In the article about the Texas DPS and state politics, how often did the governor visit his mistress in West Austin?

── TEXT ──

The Austin Chronicle

https://www.austinchronicle.com/news/2003-11-21/187298/

Obscene Calling

Law enforcement crosses capitol politics, and the Rangers get burned

By Lucius Lomax, November 21, 2003, News

In the last half of the 20th century there was a governor of Texas who had a mistress in West Austin, and he visited her once a week.

This particular governor -- not now living in the White House -- instructed his bodyguards from the Department of Public Safety never to follow him to the weekly rendezvous because, presumably, when a man is cheating on his wife he wants privacy.

"They followed him anyway," says a former high official of a succeeding administration, noting that while the state troopers were obliged to obey the great man's orders, they were also required to protect his life. If something happened on the governor's journey to get his extramarital groove on (a car accident is the obvious possibility or, more ominously, an angry husband home early from work), the fornicating state executive's life might be at risk -- but so might the troopers' careers.

Recently, the DPS became publicly embroiled in state politics, as troopers were assigned to chase down missing Democratic legislators like criminal fugitives. A court eventually ruled that the Lege had gone out of bounds in its use of the DPS. As for the agency itself -- which includes the Highway Patrol, the antiterrorist Special Crimes squad, the bad boys of the Narcotics Service, and the fabled Rangers, in all 3,100 men and women in "Texas tan" uniforms serving a state the size of France -- it's fair to say that the DPS likes to avoid politics, if possible.

───
── LISTED ENTRIES ──

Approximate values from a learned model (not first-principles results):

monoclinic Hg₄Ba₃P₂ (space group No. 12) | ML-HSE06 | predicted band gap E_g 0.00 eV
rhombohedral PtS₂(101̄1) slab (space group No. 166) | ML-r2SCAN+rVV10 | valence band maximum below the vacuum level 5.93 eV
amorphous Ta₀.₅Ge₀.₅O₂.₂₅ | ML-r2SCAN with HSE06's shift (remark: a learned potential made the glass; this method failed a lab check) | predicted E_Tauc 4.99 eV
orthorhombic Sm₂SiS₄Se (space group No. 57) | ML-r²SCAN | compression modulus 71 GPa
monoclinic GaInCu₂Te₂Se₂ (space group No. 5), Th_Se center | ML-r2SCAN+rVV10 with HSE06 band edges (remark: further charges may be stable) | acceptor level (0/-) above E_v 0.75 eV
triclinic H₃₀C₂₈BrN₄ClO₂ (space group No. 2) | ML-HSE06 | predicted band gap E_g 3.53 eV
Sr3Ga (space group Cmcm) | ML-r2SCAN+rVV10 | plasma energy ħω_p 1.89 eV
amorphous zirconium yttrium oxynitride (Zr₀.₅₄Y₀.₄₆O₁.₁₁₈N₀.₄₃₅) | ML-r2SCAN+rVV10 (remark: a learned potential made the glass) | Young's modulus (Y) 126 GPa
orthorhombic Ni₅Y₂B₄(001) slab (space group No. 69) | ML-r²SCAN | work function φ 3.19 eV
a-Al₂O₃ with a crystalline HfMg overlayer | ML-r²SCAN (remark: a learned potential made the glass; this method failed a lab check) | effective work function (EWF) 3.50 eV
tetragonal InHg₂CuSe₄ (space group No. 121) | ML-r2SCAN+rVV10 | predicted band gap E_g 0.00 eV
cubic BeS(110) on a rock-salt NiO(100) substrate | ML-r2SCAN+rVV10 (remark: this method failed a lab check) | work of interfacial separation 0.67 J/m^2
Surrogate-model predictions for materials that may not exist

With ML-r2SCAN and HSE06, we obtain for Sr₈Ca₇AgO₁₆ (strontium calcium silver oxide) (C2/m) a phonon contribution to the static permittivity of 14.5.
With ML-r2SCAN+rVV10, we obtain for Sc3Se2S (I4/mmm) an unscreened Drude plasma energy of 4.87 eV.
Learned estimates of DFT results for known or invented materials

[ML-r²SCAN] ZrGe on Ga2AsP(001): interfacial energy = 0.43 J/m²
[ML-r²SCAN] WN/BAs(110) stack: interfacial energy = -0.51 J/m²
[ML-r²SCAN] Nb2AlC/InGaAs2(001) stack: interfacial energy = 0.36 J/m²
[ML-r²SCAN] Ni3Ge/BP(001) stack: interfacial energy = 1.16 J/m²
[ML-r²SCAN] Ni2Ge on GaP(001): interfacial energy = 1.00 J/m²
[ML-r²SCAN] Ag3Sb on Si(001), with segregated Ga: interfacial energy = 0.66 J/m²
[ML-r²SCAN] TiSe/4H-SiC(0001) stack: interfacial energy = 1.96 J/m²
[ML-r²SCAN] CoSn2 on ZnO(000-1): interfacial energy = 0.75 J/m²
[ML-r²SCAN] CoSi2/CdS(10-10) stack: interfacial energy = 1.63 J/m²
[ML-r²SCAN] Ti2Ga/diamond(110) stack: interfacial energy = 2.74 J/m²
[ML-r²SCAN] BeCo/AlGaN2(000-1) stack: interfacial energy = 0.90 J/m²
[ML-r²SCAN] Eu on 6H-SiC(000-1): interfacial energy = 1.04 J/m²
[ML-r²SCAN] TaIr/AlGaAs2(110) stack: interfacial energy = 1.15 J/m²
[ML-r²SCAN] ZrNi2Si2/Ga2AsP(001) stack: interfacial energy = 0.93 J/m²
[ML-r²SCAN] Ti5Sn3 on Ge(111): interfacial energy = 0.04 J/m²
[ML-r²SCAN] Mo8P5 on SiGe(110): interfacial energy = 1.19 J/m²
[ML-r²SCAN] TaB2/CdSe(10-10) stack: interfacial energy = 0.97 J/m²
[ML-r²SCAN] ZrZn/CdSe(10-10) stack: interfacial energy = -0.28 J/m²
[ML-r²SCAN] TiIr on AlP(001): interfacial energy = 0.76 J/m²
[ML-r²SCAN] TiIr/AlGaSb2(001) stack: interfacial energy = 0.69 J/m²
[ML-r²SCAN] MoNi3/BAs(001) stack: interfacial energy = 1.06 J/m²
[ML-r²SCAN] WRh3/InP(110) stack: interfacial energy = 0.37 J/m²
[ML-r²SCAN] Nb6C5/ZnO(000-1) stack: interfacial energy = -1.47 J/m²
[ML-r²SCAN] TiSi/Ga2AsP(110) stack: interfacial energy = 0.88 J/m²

───

> _ANSWER TO THIS PROBLEM_:
Once a week.